- [Source text]:
>>>>
Three rapid-fire reactions about Newcastle’s massive loss to the bona fide contenders from Manchester

Newcastle United could do nothing to stop the slowly murderous tidal wave coming from Manchester City. It was enough at 3-0, but of course Foden (from the bench) and Sterling (for the second time, because why not?) had to send up the 5-0 score to the bright Mancunian sky. It’s time to pour some quick reactions about what went down at the Etihad earlier today.

Let’s get it poppin’.


Three Quick Thoughts

Manchester City v Newcastle United - Premier League Photo by Chris Brunskill/Fantasista/Getty Images

1. Ancelotti’s Christmas Tree didn’t work for the Magpies

Perhaps Eddie Howe saw last Wednesday’s game between Manchester City and Real Madrid, and he thought he could replicate the philosophies employed by winning and experienced coach Carlo Ancelotti: the glorious 4-3-2-1 Christmas Tree Formation. Newcastle deployed a line of four to which Allan Saint-Maximin was supposed to drop—one he basically just couldn’t stay on top of things nor think about two things at the same time, so he never did—followed by a line of three midfielders, two kinda-attacking midfielders, and Wood on top of everything. When on possession at some points through the first half, it was more of a 4DEF + Longstaff/Bruno/Almirón + Joelinton/ASM + Wood.
<<<<
- [What this task involves]:
Using the source text on Newcastle United's loss to Manchester City, explain in one or two sentences why, according to the writer, Allan Saint-Maximin never dropped to the line of four.

- [Listed records]:
>>>>
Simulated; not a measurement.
{"material": "amorphous Sn₃₈Ga₃₂In₃₀ oxide", "nominal_atomic_percent": {"Ga": 11.9, "In": 11.15, "O": 62.83, "Sn": 14.13}, "how_its_cells_were_made": "The learned potential PET-MAD-S 1.6 cooled 6 melts of about 100 atoms (starting temperature 3300 to 4100 K) at 73 to 91 K/ps, with its pressure corrected to DFT's, to 45% of their starting temperature, and then to 300 K in a few ps. VASP, in r²SCAN+rVV10 without spin, then relaxed each glass's atoms and volume at 0 K. Springs kept the hot anions from pairing. So fast a quench leaves more disorder than a real glass has, and the composition may really crystallise or unmix.", "cell": "Number 6 of 6. One cell's values scatter about the glass's.", "atoms_in_the_cell": {"Ga": 12, "In": 12, "O": 64, "Sn": 14}, "structure": {"method": "A learned potential's quench, last relaxed in r²SCAN+rVV10 by our DFT code.", "cubic_cell_side_angstrom": 10.872, "positions_angstrom": {"Ga": [[9.55, 4.78, 10.83], [9.8, 8.22, 10.79], [0.07, 5.47, 6.56], [7.58, 1.03, 10.34], [3.98, 2.67, 5.89], [6.76, 9.48, 5.45], [7.47, 5.55, 5.77], [1.05, 5.86, 9.59], [3.93, 8.68, 6.91], [2.38, 3.06, 8.92], [10.3, 2.86, 5.32], [5.02, 4.47, 3.75]], "In": [[0.31, 8.69, 7.69], [0.07, 0.55, 0.03], [5.74, 0.47, 7.91], [3.67, 10.23, 4.3], [0.57, 9.06, 2.92], [9.57, 2.47, 2.47], [6.1, 7.41, 3.3], [10.2, 10.84, 5.46], [10.78, 5.46, 3.23], [3.04, 6.33, 5.25], [4.09, 6.04, 8.85], [2.35, 0.4, 7.59]], "O": [[0.36, 10.72, 7.35], [9.5, 4.44, 1.76], [3.99, 0.55, 9.04], [7.3, 7.54, 5.21], [10.8, 3.7, 6.9], [5.49, 9.23, 4.13], [5.66, 2.74, 4.25], [0.4, 6.6, 7.95], [6.01, 8.97, 7.18], [1.83, 10.58, 3.34], [3.1, 2.58, 10.6], [10.06, 7.43, 3.2], [4.28, 9.41, 0.15], [4.1, 6.31, 3.33], [7.61, 4.95, 10.56], [4.14, 0.58, 2.17], [8.48, 9.63, 4.48], [9.23, 1.61, 6.52], [9.38, 0.78, 9.57], [8.1, 8.12, 10.09], [9.36, 5.83, 5.5], [7.13, 8.96, 1.84], [6.69, 10.33, 9.75], [4.04, 10.5, 6.52], [1.56, 5.47, 1.97], [0.29, 3.46, 3.74], [2.04, 10.8, 0.11], [2.77, 2.42, 7.26], [3.0, 3.08, 2.64], [0.66, 4.24, 10.51], [2.55, 6.96, 10.22], [10.02, 0.43, 3.31], [0.69, 2.02, 1.53], [0.73, 1.5, 5.23], [9.27, 3.83, 9.13], [3.37, 1.42, 4.69], [0.94, 1.83, 9.11], [5.54, 6.92, 1.21], [7.31, 5.98, 7.64], [6.53, 5.47, 4.16], [7.56, 3.84, 6.56], [2.38, 4.86, 8.61], [1.05, 5.9, 5.07], [3.88, 4.4, 5.22], [7.06, 0.79, 3.37], [5.67, 7.44, 9.42], [10.36, 6.48, 10.62], [5.89, 1.54, 0.45], [4.12, 6.83, 7.0], [0.14, 8.87, 5.32], [2.08, 8.3, 1.57], [7.15, 2.08, 8.88], [9.99, 9.52, 1.29], [8.57, 1.11, 1.11], [3.73, 5.04, 0.53], [2.52, 9.02, 8.27], [7.05, 0.25, 6.22], [3.0, 8.42, 5.24], [8.67, 2.88, 4.34], [0.31, 9.03, 9.83], [9.04, 8.4, 7.17], [5.74, 3.88, 2.05], [5.38, 4.46, 9.34], [5.52, 2.26, 6.79]], "Sn": [[8.39, 10.42, 2.51], [3.14, 6.63, 1.56], [7.17, 2.12, 5.51], [10.05, 2.17, 8.26], [1.75, 1.75, 3.51], [5.65, 1.83, 2.45], [7.34, 7.87, 8.21], [7.26, 4.08, 8.59], [2.35, 8.95, 10.35], [3.98, 0.7, 0.14], [6.18, 8.7, 0.05], [5.77, 4.98, 0.42], [2.01, 3.67, 1.04], [9.31, 7.84, 5.09]]}}, "density": {"method": "The volume that VASP's r²SCAN+rVV10 gave after the learned potential's quench.", "known_error": "It was 4% from the measured density (root mean square) in 45 oxide glasses and dense films.", "g_per_cm3": 6.33}, "thermal_conductivity": {"method": "Calculated by the harmonic theory of Allen and Feldman, in r²SCAN+rVV10 without spin, by our plane-wave PAW DFT code. That relaxed the cell's atoms again at its volume, to 0.003 eV/Å, and found its force constants by perturbation theory, at 500 eV and Γ. They were interpolated to 4×4×4 wavevectors, with the long-ranged forces of the Born charges. A mode's diffusivity sums its couplings to the others by the heat flux, and we gave that sum's delta function a Gaussian's standard deviation of 1 meV, which is four spacings of the lower half of the modes. The modes have Bose–Einstein statistics, and the structure is frozen at every temperature. Anharmonicity, the long free paths of sound waves, any electrons' heat and a film's interfaces are left out.", "known_error": "It usually reads low, and it failed its check on films. For about 55 bulk oxide glasses at room temperature, it gave a median 0.8 of the measured value, and 0.65 to 1.1 for eight in ten. About a quarter of those were measured as diffusivities, which we multiplied by our own heat capacities. For 19 oxide and nitride films the median was 0.8 too, but that range was 0.5 to 1.6, and it predicted the changes between one laboratory's films no better than assuming none. In–Zn and In–Ga–Zn oxides read 0.45 to 0.75, and no oxide of Hf or Zr could be checked. Other temperatures are nearly unchecked, and the cold values can be much lower still, as Si₃N₄'s was at 100 K.", "at_300_k_w_per_m_k": 0.812, "along_x_y_and_z_at_300_k_w_per_m_k": [0.744, 0.848, 0.845], "by_temperature_w_per_m_k": {"100 K": 0.44, "150 K": 0.587, "200 K": 0.69, "250 K": 0.762, "300 K": 0.812, "400 K": 0.874, "500 K": 0.908, "600 K": 0.929}}, "dielectric_response": {"method": "Perturbation theory in r²SCAN+rVV10 by our DFT code, on a shifted 2×2×2 mesh, with the ions' part from the harmonic modes at Γ. One soft mode can dominate that part in a cell.", "known_error": "These weren't themselves checked against measurements. In 356 oxide cells both constants were a median 2% above those of a method in VASP, whose static constant erred by about 25% against measured oxides. That one was 1.6 to 1.8 times too high for five of nine films with much La or Zr, and only 0.4 to 0.6 of the four highest measured constants, those of Nb₂O₅, SrTa₂O₆, LaLuO₃ and a bismuth borate.", "electronic_dielectric_constant": 4.2, "static_dielectric_constant": 15.4, "mean_born_charges_e": {"Ga": 3.05, "In": 3.33, "O": -2.08, "Sn": 4.04}}, "run_times": ["r²SCAN+rVV10 relaxation, perturbation theory with a field and Allen–Feldman sums in our DFT code (102 atoms): 658 s on 16 vCPUs (AMD EPYC)."]}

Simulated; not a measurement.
{"formula": "U3Si2C2", "space_group": "I4/mmm", "property": "magnetic ordering temperature, exchange couplings and magnons", "method": {"name": "r²SCAN linear response, with a classical Monte Carlo", "program": "The DFT code and UppASD 6.0.2"}, "notes": ["These values belong to the calculated collinear order, which may well not be the real one, and another order would have others.", "The spins are turned slightly, with all the electrons free to relax, and the energy is mapped on E = −Σ J e·e over pairs of unit vectors, so a positive J favours parallel spins.", "The response is on a k-mesh of 450 points, with 152 empty bands and a smearing of 0.1 eV.", "The Curie–Weiss temperature is much rougher than an ordering temperature, and can have the wrong sign where couplings compete.", "An element's sites are numbered as they come in the structure.", "The remaining notes are on the crystal's structure and ground state.", "A partly filled 5f shell has several states in r²SCAN, and a calculation can end in one that is up to 0.1 eV per atom above the lowest, with another gap and another ranking of the magnetic orders. In our tests, r²SCAN's volumes for metals with moments on uranium ran from 4% too small to 7% too large. In our tests against measurement, r²SCAN bound uranium's carbides too weakly, by 0.05 to 0.3 eV per atom, and most where they have least carbon.", "DFT can miss strong correlation in the 5f bands of uranium, so the real states at the Fermi level may be quite different.", "r²SCAN can give a metal moments that are too large, or that the real one lacks, and can choose the wrong order."], "caution": "Some of these results are doubtful; see the notes after them.", "structure": {"cell": {"a": 3.637, "c": 18.007}, "sites": [["U", "2a", 0, 0, 0], ["U", "4e", 0, 0, 0.1793], ["Si", "4e", 0, 0, 0.41], ["C", "4e", 0, 0, 0.3049]], "relaxed_in": "r²SCAN", "starting_structure": "a calculated one from the Materials Project"}, "values": {"curie_temperature_K": null}, "ground_state": {"method": "r²SCAN", "program": "dft", "energy_above_hull_meV_per_atom": 0, "magnetic_order": "ferrimagnetic"}, "notes_on_the_results": {"notes": ["Because of the f moments of U, none of the figures below is given as a value.", "In this calculation it is a metal. Its spins are U1 2.44 and U2 1.96 μB, with what they induce around them. Spin–orbit coupling is left out, and the functional describes the f moments of U badly, so what follows may be far from the truth.", "The chief couplings in meV, each with the first atom's number of such neighbours and how their spins lie: U1–U2 +3.4 (2 at 3.23 Å, opposed), −1.6 (8 at 4.86 Å, opposed), −4.0 (8 at 6.07 Å, opposed); U2–U2 +10.0 (4 at 3.62 Å, parallel), +42.6 (2 at 3.64 Å, parallel), +1.2 (2 at 3.64 Å, parallel), −4.2 (4 at 5.14 Å, parallel); U1–U1 +33.8 (4 at 3.64 Å, parallel). They are chosen by strength, number and nearness, and the strongest left out is U2–U2 −21.5 (1 at 6.46 Å, parallel).", "All of one atom's couplings add up to: U1 +160, U2 +123 meV. In such a sum each counts as positive where it favours this order. The model fades them out between 7 and 14 Å, and each sum is of the faded ones, though the chief couplings are given whole. Pairs that the crystal's symmetry relates have different couplings in this order, which no Heisenberg model on a rigid lattice would give. One cause may be that the order strains the cell, so that the pairs' lengths differ from those listed by up to 0.07 Å. The couplings are therefore averaged, and then add up to: U1 +160, U2 +123 meV. In the model, parallel spins lie 37 meV per spin above this order, with the structure held.", "This order isn't quite stable in the model, but cooling it in UppASD finds nothing that is lower by a thousandth of its energy. That is for the averaged couplings. With those that were calculated, a small turn lowers this order's energy markedly, so a canted state or another order may lie lower.", "In a classical Monte Carlo (UppASD) it orders at 369 K, against 538 K in mean field. In one direction its order has next to no stiffness, since its layers or chains are hardly coupled or since couplings cancel, and a lone layer or chain of such spins never quite orders. So the Monte Carlo's figure is only an estimate: the temperature at which the order spreads across the finite sample that was simulated, or across one of its layers. Whether and where the real crystal orders would depend on its anisotropy and on quantum fluctuations, which are left out. Couplings that oppose this order cancel 31% of those that favour it. The Monte Carlo's figure is sensitive to errors in that share. The Curie–Weiss temperature is +231 K. In a ferrimagnet the Curie–Weiss temperature describes only the susceptibility far above the transition, and says little about the transition itself.", "Since this order isn't stable in the model, it has no magnons.", "Since the couplings that were calculated leave this order far from stable, neither its ordering temperatures nor its magnons count as values.", "The remaining notes are on the crystal's structure and ground state.", "The ground state's moments on uranium are the spins alone, without the orbital moments that spin–orbit coupling brings. The real moments on uranium, and their order, may be quite different, and in many such metals they vanish.", "A distortion to a lower symmetry strains the crystal by up to 2.0%, which is averaged out in the structure that is given.", "Spin–orbit coupling takes the ground state's density of states at the Fermi level from 0.55 to 0.71 per eV per atom. So large a change may come from a sharp peak, and is then unreliable."]}, "run_times": {"this_property": ["r²SCAN single point (14 atoms, 80 k-points, spin-polarised, light settings): 61 s on 4 vCPUs (AMD EPYC).", "r²SCAN single point with exchange couplings (14 atoms, 450 k-points, spin-polarised): 58 min on 16 vCPUs (AMD EPYC).", "UppASD, classical Heisenberg Monte Carlo temperature scan with the model's ground state (6 spins and 892 couplings per cell, supercells of some thousands of spins): 71 s on 16 vCPUs (Intel Xeon).", "Together these used 16 vCPU-hours."]}}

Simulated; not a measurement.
{"formula": "CsAcPo2", "space_group": "R-3m", "property": "relaxed structure and formation energy", "method": {"name": "r²SCAN+rVV10", "program": "our DFT code", "known_error": "On compounds with a large volume per atom in our tests, it missed measured formation enthalpies by 0.06 eV per atom and volumes by 1.7% on average."}, "notes": ["A learned potential took the relaxation's first steps, and DFT finished it. No distortion of lower symmetry was looked for, except any that an order of spins or orbitals brings, so the crystal may be unstable against one.", "The values with spin–orbit coupling rest on a further run, with no atom moved. All the others leave it out. In our tests on six compounds, our DFT code and VASP differed by 0.01 eV per atom on average in the coupling's effect on the formation energy.", "The hull is built from a list of measured and predicted phases of these elements, in the same method. Most of those were relaxed by a learned potential and then loosely by DFT, which in a few left the potential's cell as it was.", "Without spin–orbit coupling, which lowers free atoms of Tl, Pb, Bi and Po, the cohesive energy is too high.", "The density takes Po's mass number as 209.", "The formation energy is relative to bcc Cs, fcc Ac and simple cubic Po.", "Our list of phases has no other structure of this formula, so none was compared.", "Nearly all the compounds of Po from which the hull is built are copies of like elements' compounds, so a missing competing phase is likelier than usual.", "Without spin–orbit coupling, the gap in r²SCAN+rVV10 of a compound of Pb, Bi or Po can be far wider than the real one, as it is in PbTe and Bi₂Te₃.", "With spin–orbit coupling a gap in r²SCAN+rVV10 is usually too narrow, so it needn't be nearer the real one than the gap without."], "values": {"formation_energy_eV_per_atom": -1.527, "energy_above_hull_meV_per_atom": 0, "cohesive_energy_eV_per_atom": 3.9, "band_gap_eV": 1.9, "gap_is_direct": false, "least_direct_gap_eV": 2.28, "density_g_per_cm3": 6.71, "volume_Å3_per_atom": 48.11, "magnetic_order": "none", "formation_energy_with_spin_orbit_eV_per_atom": -1.434, "band_gap_with_spin_orbit_eV": 1.18, "least_direct_gap_with_spin_orbit_eV": 1.62, "dimensions_of_bonding": 3, "is_polar": false, "nearest_neighbours_Å": {"Ac–Po": 3.42, "Cs–Po": 3.89}, "neighbours": {"Cs": "6 Po at 3.89 Å [octahedron, angles 79 to 101°]", "Ac": "6 Po at 3.42 Å [octahedron]", "Po": "3 Ac at 3.42 Å and 3 Cs at 3.89 Å"}, "lowest_mixture_of_other_formulas": [{"formula": "Ac2Po3", "space_group": "I-42d", "share_of_atoms": 0.625, "formation_energy_eV_per_atom": -1.597, "structure_is_by_analogy": true}, {"formula": "Cs2Po", "space_group": "P6_3/mmc", "share_of_atoms": 0.375, "formation_energy_eV_per_atom": -1.135, "structure_is_by_analogy": true}], "energy_above_that_mixture_meV_per_atom": -103}, "structure": {"cell": {"a": 4.953, "c": 27.177}, "sites": [["Cs", "3a", 0, 0, 0], ["Ac", "3b", 0, 0, 0.5], ["Po", "6c", 0, 0, 0.236]], "relaxed_in": "r²SCAN+rVV10", "before_relaxation": {"source": "a guess, made by putting other elements into another crystal's structure, with its cell estimated from like compounds, by learned potentials and a fit to DFT's volumes", "space_group": "R-3m", "cell": {"a": 4.991, "c": 26.838}, "sites": [["Cs", "3a", 0, 0, 0], ["Ac", "3b", 0, 0, 0.5], ["Po", "6c", 0, 0, 0.2369]]}}, "repeats": [{"of": "relaxation and ground state", "report": ["VASP relaxed CsAcPo₂ again in r²SCAN+rVV10, from our DFT code's structure but with its own starting spins, with VASP's own PAW files and energies of the elements. Our DFT code's values are in brackets.", "It has space group R-3m, with a = 4.956 Å (4.953 Å), c = 27.167 Å (27.177 Å), and no atom shifted by more than 0.002 Å within the cell.", "Formation energy: −1.534 eV per atom (−1.527).", "Volume: 48.16 Å³ per atom (48.11).", "Gap: 1.92 eV (1.90)."], "run_times": {"this_calculation": ["The learned potential PET-OMat, finite-difference Hessian to precondition DFT's relaxation, 2 runs (4 atoms): 11 to 12 s each on 4 vCPUs (AMD EPYC)."]}}], "notes_on_the_results": {"notes": ["The relaxed crystal is itself among the listed phases, one built by analogy with a form of CsNdTe₂.", "Polonium and actinium have no stable isotopes, so this crystal is radioactive.", "No moments survive from a start with parallel spins.", "The band gap is indirect, from Γ to the zone-boundary point k = (0, 0.5, 1). The least direct gap lies at the zone-boundary point k = (0, 0.5, 1). Here k is in the reciprocal axes of the conventional cell."]}, "run_times": {"relaxation_and_ground_state": ["The learned potential PET-MAD, first guess at the structure, which DFT may not use (4 atoms): 8 s on 4 vCPUs (AMD EPYC).", "Our DFT code, r²SCAN+rVV10 single point, 2 runs (4 atoms): 15 s (32 k-points) and 34 s (50 k-points, spin-polarised) on 4 vCPUs (Intel Xeon).", "Our DFT code, r²SCAN+rVV10 relaxation, 2 runs (4 atoms): 1.9 min (242 k-points, 6 steps) and 3.2 min (50 k-points, 14 steps) on 4 vCPUs (Intel Xeon).", "Our DFT code, r²SCAN+rVV10 single point with band energies, 2 runs (4 atoms, 50 k-points): 18 s (bands at 22 k-points) and 23 s (bands at 57 k-points) on 4 vCPUs (Intel Xeon).", "Our DFT code, r²SCAN+rVV10+SOC single point with band energies (4 atoms, 32 k-points, bands at 10 k-points): 1.7 min on 4 vCPUs (Intel Xeon).", "Our DFT code, r²SCAN+rVV10+SOC single point with band energies (4 atoms, 32 k-points, with a search for the band edges over many further k-points): 1.9 min on 16 vCPUs (Intel Xeon).", "Together these used 64 vCPU-minutes."]}}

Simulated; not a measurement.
{"formula": "TaNi4Ga", "space_group": "C2/m", "property": "relaxed structure and formation energy", "method": {"name": "r²SCAN", "program": "dft", "known_error": "On alloys and other crystals with few anions or none in our tests, it missed measured formation enthalpies by 0.05 eV per atom and volumes by 1.5% on average. Its competing phases and elements may have used any of our builds. Put on one zero, their energies agreed within 0.13 meV per atom in nine of ten, but about one magnetic run in fifty ended in another state."}, "notes": ["A learned potential took the relaxation's first steps, and DFT finished it. No distortion of lower symmetry was looked for, except any that an order of spins or orbitals brings, so the crystal may be unstable against one.", "The values with spin–orbit coupling rest on a further run, with no atom moved. All the others leave it out.", "The hull is built from a list of measured and predicted phases of these elements, in the same method. Most of those were relaxed by a learned potential and then loosely by DFT, which in a few left the potential's cell as it was.", "In our tests the cohesive energies of 22 transition metals missed by 0.4 eV per atom on average, and a compound carries its elements' errors in proportion.", "The states at the Fermi level are averaged over about 0.1 eV.", "A label such as Ni1 counts that element's sites, in the structure's order.", "The formation energy is relative to bcc Ta, ferromagnetic fcc Ni and α-Ga.", "Our list of phases has no other structure of this formula, so none was compared."], "structure": {"cell": {"a": 4.371, "b": 7.817, "c": 4.371, "beta": 103.8}, "sites": [["Ta", "2a", 0, 0, 0], ["Ni", "4g", 0, 0.3338, 0], ["Ni", "4h", 0, 0.1682, 0.5], ["Ga", "2d", 0, 0.5, 0.5]], "relaxed_in": "r²SCAN", "before_relaxation": {"source": "a calculated one from the Alexandria database", "space_group": "C2/m", "cell": {"a": 4.429, "b": 7.891, "c": 4.427, "beta": 104.19}, "sites": [["Ta", "2a", 0, 0, 0], ["Ni", "4g", 0, 0.3335, 0], ["Ni", "4h", 0, 0.1677, 0.5], ["Ga", "2d", 0, 0.5, 0.5]]}}, "values": {"formation_energy_eV_per_atom": -0.279, "energy_above_hull_meV_per_atom": 84, "cohesive_energy_eV_per_atom": 5.18, "band_gap_eV": 0.0, "states_at_fermi_level_per_eV_per_atom": 0.43, "unenhanced_sommerfeld_coefficient_mJ_per_K2_per_mol_of_atoms": 1.01, "density_g_per_cm3": 11.12, "volume_Å3_per_atom": 12.09, "magnetic_order": "none", "formation_energy_with_spin_orbit_eV_per_atom": -0.282, "band_gap_with_spin_orbit_eV": 0.0, "states_at_fermi_level_with_spin_orbit_per_eV_per_atom": 0.43, "dimensions_of_bonding": 3, "is_polar": false, "nearest_neighbours_Å": {"Ni–Ni": 2.53, "Ni–Ga": 2.54, "Ta–Ni": 2.54}, "neighbours": {"Ta": "10 Ni (4 at 2.54, 4 at 2.55 and 2 at 2.61 Å) and 2 Ga at 2.70 Å [cuboctahedron]", "Ni1": "7 Ni at 2.54 to 2.70 Å, 2 Ga at 2.54 Å and 3 Ta (2 at 2.54 and 1 at 2.61 Å) [cuboctahedron]", "Ni2": "7 Ni at 2.53 to 2.70 Å, 2 Ta at 2.55 Å and 3 Ga (2 at 2.55 and 1 at 2.59 Å) [cuboctahedron]", "Ga": "10 Ni (4 at 2.54, 4 at 2.55 and 2 at 2.59 Å) and 2 Ta at 2.70 Å [cuboctahedron]"}, "lowest_mixture_of_other_formulas": [{"formula": "TaNi6Ga", "space_group": "P4/mmm", "share_of_atoms": 0.667, "formation_energy_eV_per_atom": -0.343, "structure_is_from": "the Materials Project"}, {"formula": "Ni2TaGa", "space_group": "P6_3/mmc", "share_of_atoms": 0.333, "formation_energy_eV_per_atom": -0.405, "structure_is_from": "Alexandria"}], "energy_above_that_mixture_meV_per_atom": 84}, "notes_on_the_results": {"notes": ["The Ni₂TaGa in the mixture lies 37 meV per atom below a measured form, which is in space group Fm-3m (COD 1522471).", "No lower state came from starting with parallel spins."]}, "run_times": {"relaxation_and_ground_state": ["The learned potential PET-OMat, first guess at the structure, which DFT may not use (6 atoms): 9 s on 4 vCPUs (AMD EPYC).", "r²SCAN single point, 5 runs (6 atoms): from 8 s (8×8×8 k-mesh, light settings) to 26 s (1,215 k-points) on 4 vCPUs (Intel Xeon), summing to 90 s.", "r²SCAN relaxation (6 atoms, 525 k-points, 6 steps): 8 s on 16 vCPUs (Intel Xeon).", "r²SCAN single point with band energies (6 atoms, 600 k-points, bands at 788 k-points): 13 s on 16 vCPUs (Intel Xeon).", "r²SCAN single point with density of states (6 atoms, 288 k-points, 2,304-point k-mesh for the density of states): 9 s on 16 vCPUs (Intel Xeon).", "r²SCAN+SOC single point with density of states (6 atoms, 288 k-points, 2,304-point k-mesh for the density of states): 43 s on 16 vCPUs (Intel Xeon).", "Together these used 26 vCPU-minutes."]}}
<<<<
- [Task result]:
Allan Saint-Maximin never dropped to the line of four because, in the writer's view, he basically could not stay on top of things or think about two things at the same time.